Together, along with continued improvements in the liquid crystals themselves, and by increasing refresh rates from 60 Hz to 120 and 240 Hz, response times fell from 20 ms in 2000 to about 2 ms in the best modern displays. But even this is not really fast enough because the pixel will still be switching while the frame is being displayed. Conventional CRTs are well under 1 ms, and plasma and OLED displays boast times on the order of 0.001 ms.
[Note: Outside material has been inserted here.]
[-3.763, 3.777, 5.339], [1.273, 5.035, 6.228], [-1.274, 7.556, 6.231], [-1.276, 5.036, 6.229], [1.273, 7.555, 6.228], [3.762, 5.033, 6.23], [-3.762, 5.033, 6.231], [-1.272, 2.52, 6.227], [1.276, 2.521, 6.23], [0.001, 7.556, 7.071], [-0.002, 5.037, 7.068], [0.001, 10.071, 7.072], [0.001, 2.519, 7.069], [-2.52, 5.032, 7.178], [-2.517, 2.519, 7.172], [-2.518, 7.557, 7.179], [2.518, 5.04, 7.175], [-0.0, 6.298, 7.913], [0.001, 8.812, 7.928], [0.003, 1.259, 7.915], [0.0, 3.779, 7.922], [2.519, 6.298, 8.089], [-2.519, 6.295, 8.089], [2.521, 3.783, 8.103], [-2.519, 3.772, 8.105], [1.161, 6.298, 8.91], [-1.167, 6.3, 8.908], [-1.158, 1.257, 8.907], [-1.172, 8.812, 8.923], [1.174, 3.777, 8.917], [-1.175, 3.778, 8.913], [1.174, 8.811, 8.926], [1.164, 1.259, 8.914], [-0.848, 2.512, 9.74], [-0.871, 5.051, 9.732], [0.856, 5.047, 9.736], [0.853, 2.51, 9.749], [-0.852, 7.55, 9.756], [0.849, 7.547, 9.756], [4.196, 5.034, 9.75], [-4.181, 5.039, 9.759], [2.571, 6.286, 11.163], [-2.524, 6.316, 11.247], [-0.023, 3.832, 11.534], [0.019, 8.803, 11.643], [2.25, 3.909, 13.175], [-2.454, 3.484, 13.185], [3.949, 5.366, 13.845], [-1.203, 5.373, 13.848], [1.512, 6.251, 14.588], [-0.151, 2.93, 14.713], [-3.525, 4.827, 15.248], [-1.616, 7.982, 15.3], [-0.754, 5.391, 16.197], [3.95, 5.707, 16.219], [0.916, 1.98, 17.05], [0.567, 7.357, 17.031], [-1.731, 2.937, 17.847], [1.505, 4.757, 17.851], [-1.721, 6.542, 18.568], [0.076, 9.758, 18.566], [1.012, 7.157, 19.38], [0.666, 2.46, 19.362], [2.659, 3.762, 20.195], [-2.707, 4.078, 20.217], [0.055, 4.632, 21.166], [3.179, 6.514, 21.116]]}}], "notes_on_the_results": {"notes": ["at hole barriers under 0.59 eV the Fermi level is inside r²SCAN's own valence band, whose holes may hold the barrier up", "the search could add or remove atoms at the chemical potentials given, as if from a reservoir, and the interface energy includes what that gained; had the two crystals been their only source, with pure elements left over, the same cells would give 2.72 J/m², or less if those elements reacted in turn"]}, "run_times": ["structure search with the learned potential PET-MAD (212 atoms): 1,283 s on 16 vCPUs (AMD EPYC).", "r²SCAN relaxation in our DFT code (212 atoms): 259 s on 16 vCPUs (AMD EPYC).", "r²SCAN single point in our DFT code (212 atoms): 563 s on 16 vCPUs (AMD EPYC)."]}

One way to further improve the effective refresh rate is to use "super-sampling", and it is becoming increasingly common on high-end sets. Since the blurring of the motion occurs during the transition from one state to another, this can be reduced by doubling the refresh rate of the LCD panel, and building intermediate frames using various motion compensation techniques. This smooths out the transitions, and means the backlighting is turned on only when the transitions are settled. A number of high-end sets offer 120 Hz (in North America) or 100 Hz (in Europe) refresh rates using this technique. Another solution is to only turn the backlighting on once the shutter has fully switched. In order to ensure that the display does not flicker, these systems fire the backlighting several times per refresh, in a fashion similar to movie projection where the shutter opens and closes several times per frame.

Contrast ratio

Even in a fully switched-off state, liquid crystals allow some light to leak through the shutters. This limits their contrast ratios to about 1600:1 on the best modern sets, when measured using the ANSI measurement (ANSI IT7.215-1992). Manufacturers often quote the "Full On/Off" contrast ratio instead, which is about 25% greater for any given set.[5]
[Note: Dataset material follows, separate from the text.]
{"formula": "GaN", "space_group": "P6_3mc", "property": "a dopant's or impurity's charge states, levels and formation energy", "of": {"defect": "Cd on Ga's site"}, "series": ["Guests on Ga's site in GaN (P6_3mc)", "Cd on Ga's site in different crystals"], "results": {"r²SCAN": {"method": {"name": "r²SCAN supercell at one k-point, searched from several starting structures in PBEsol, corrected for its size, and set against HSE06's band edges, with the energies of the states that are stable or nearly so from a larger supercell of 140 atoms", "program": "VASP 6.6.1 for the supercells and the alignment of the band edges, and our DFT code for the host's permittivities, gap in HSE06 and competing phases, with our own scripts for the search, the relaxations and the size correction", "known_error": "As it's run here, 23 levels of single acceptors were 0.20 eV from measured ones on average, or 48% of their mean depth, and mostly too deep. It gave no value for 1 more, which may be the harder ones. The tests of the method as it's run here weren't blind: the calculation, and our rules for which values count, were refined after results on those cases had been seen, though nothing was fitted to them. With earlier builds and no larger supercell, a blind test missed our pass mark on 15 acceptors, whose depths were 0.20 eV from measured ones on average (75% of the mean depth), and mostly too large. Formation energies were checked only for 8 interstitial 3d metals in Si, and were 0.43 eV (16%) from measured ones on average, and mostly too low.", "formation_energies": "They are VASP's, all lowered by 0.12 eV, which is our DFT code's difference from it on single points at a charge of −1, each with its own elements. That is because VASP's PAW files here are lighter."}, "values": {"host_band_gap_in_HSE06_eV": 3.21, "stable_charges": [0, -1], "transition_levels": [{"charges": "0/-1", "above_valence_band_eV": 0.79, "below_conduction_band_eV": 2.42}], "formation_energy_with_fermi_level_at_valence_band_top_eV": {"0": 3.84, "-1": 4.64}, "formation_energy_with_fermi_level_in_mid_gap_eV": 3.03, "growth_for_these_energies": {"favours_the_defect": "most", "chemical_potentials_from_elements_at_0_K_eV": {"Cd": 0.0, "Ga": -0.27}, "in_equilibrium_with": ["elemental Cd", "N₂ gas at 1000 K and 1 bar"]}, "unpaired_electrons": {"0": 1, "-1": 0}}, "bader_charges": {"method": "Bader's partition of r²SCAN's density in our DFT code, on VASP's structures and spins, in units of e. They are usually much smaller than formal charges.", "by_the_cell's_charge": {"0": {"guest": 1.03, "atom_that_it_replaces": 1.67, "nearest_neighbours": [{"element": "N", "count": 4, "mean_charge": -1.57, "in_the_perfect_crystal": -1.67}]}, "−1": {"guest": 0.99, "atom_that_it_replaces": 1.67, "nearest_neighbours": [{"element": "N", "count": 4, "mean_charge": -1.65, "in_the_perfect_crystal": -1.67}]}}}, "second_code": {"method": "Our DFT code repeated the stable states in r²SCAN as single points on VASP's structures and spins, with its own PAW files and its own energies of the elements. It then searched each for a lower electronic state, with the spin free and the atoms held. The structures, the band edges, any change in a larger supercell and any hydrogen-like estimate are taken from the first calculation, so those aren't checked.", "levels_above_valence_band": {"(0/−1)": {"VASP_eV": 0.79, "dft_eV": 0.79, "difference_as_percent_of_the_gap": -0.2}}, "formation_energy_from_the_elements_in_mid_gap": {"VASP_eV": 3.42, "dft_eV": 3.3, "difference_as_percent": -3.4}, "search_by_charge": {"0": "It found no state more than 0.05 eV lower.", "−1": "It found no state more than 0.05 eV lower."}}}, "HSE06": {"method": {"name": "HSE06 supercell at one k-point, with the atoms relaxed from where r²SCAN left them after a search in PBEsol, and corrected for its size, with r²SCAN's changes of energy in a larger supercell of 140 atoms", "program": "Our DFT code, after the semilocal runs in VASP 6.6.1, with our own scripts for the search, the relaxations and the size correction", "known_error": "As it's run here, 22 levels of single acceptors were 0.12 eV from measured ones on average, or 29% of their mean depth. It gave no value for 2 more, which may be the harder ones. The tests of the method as it's run here weren't blind: the calculation, and our rules for which values count, were refined after results on those cases had been seen, though nothing was fitted to them."}, "values": {"host_band_gap_eV": 3.21, "stable_charges": [0, -1], "further_charges_may_be_stable": true, "transition_levels": [{"charges": "0/-1", "above_valence_band_eV": 0.51, "below_conduction_band_eV": 2.71}], "capture_of_a_carrier": {"charge_before": 0, "captures": "electron", "zero_phonon_line_eV": 2.71, "relaxation_energy_eV": 0.37, "mean_phonon_energy_meV": 61, "huang_rhys_factor": 6.0, "classical_barrier_to_nonradiative_capture_eV": 3.74, "emission_peak_if_radiative_eV": 2.34, "emission_width_at_300_K_eV": 0.39}}}, "DD-RSH-CAM": {"method": {"name": "DD-RSH-CAM supercell at one k-point, with the atoms relaxed from where r²SCAN left them after a search in PBEsol, and corrected for its size, with r²SCAN's changes of energy in a larger supercell of 140 atoms", "program": "Our DFT code, after the semilocal runs in VASP 6.6.1, with our own scripts for the search, the relaxations and the size correction", "known_error": "As it's run here, 20 levels of single acceptors were 0.53 eV from measured ones on average, or 122% of their mean depth, and mostly too deep. We count that as a miss. It gave no value for 4 more, which may be the harder ones. The tests of the method as it's run here weren't blind: the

This lack of contrast is most noticeable in darker scenes. To display a color close to black, the LCD shutters have to be turned to almost full opacity, limiting the number of discrete colors they can display. This leads to "posterizing" effects and bands of discrete colors that become visible in shadows, which is why many reviews of LCD TVs mention the "shadow detail".[6] In comparison, the highest-end LED TVs offer regular contrast ratios of 5,000,000:1.
Since the total amount of light reaching the viewer is a combination of the backlighting and shuttering, modern sets can use "dynamic backlighting" to improve the contrast ratio and shadow detail. If a particular area of the screen is dark, a conventional set will have to set its shutters close to opaque to cut down the light. However, if the backlighting is reduced by half in that area, the shuttering can be reduced by half, and the number of available shuttering levels in the sub-pixels doubles. This is the main reason high-end sets offer dynamic lighting (as opposed to power savings, mentioned earlier), allowing the contrast ratio across the screen to be dramatically improved. While the LCD shutters are capable of producing about 1000:1 contrast ratio, by adding 30 levels of dynamic backlighting this is improved to 30,000:1.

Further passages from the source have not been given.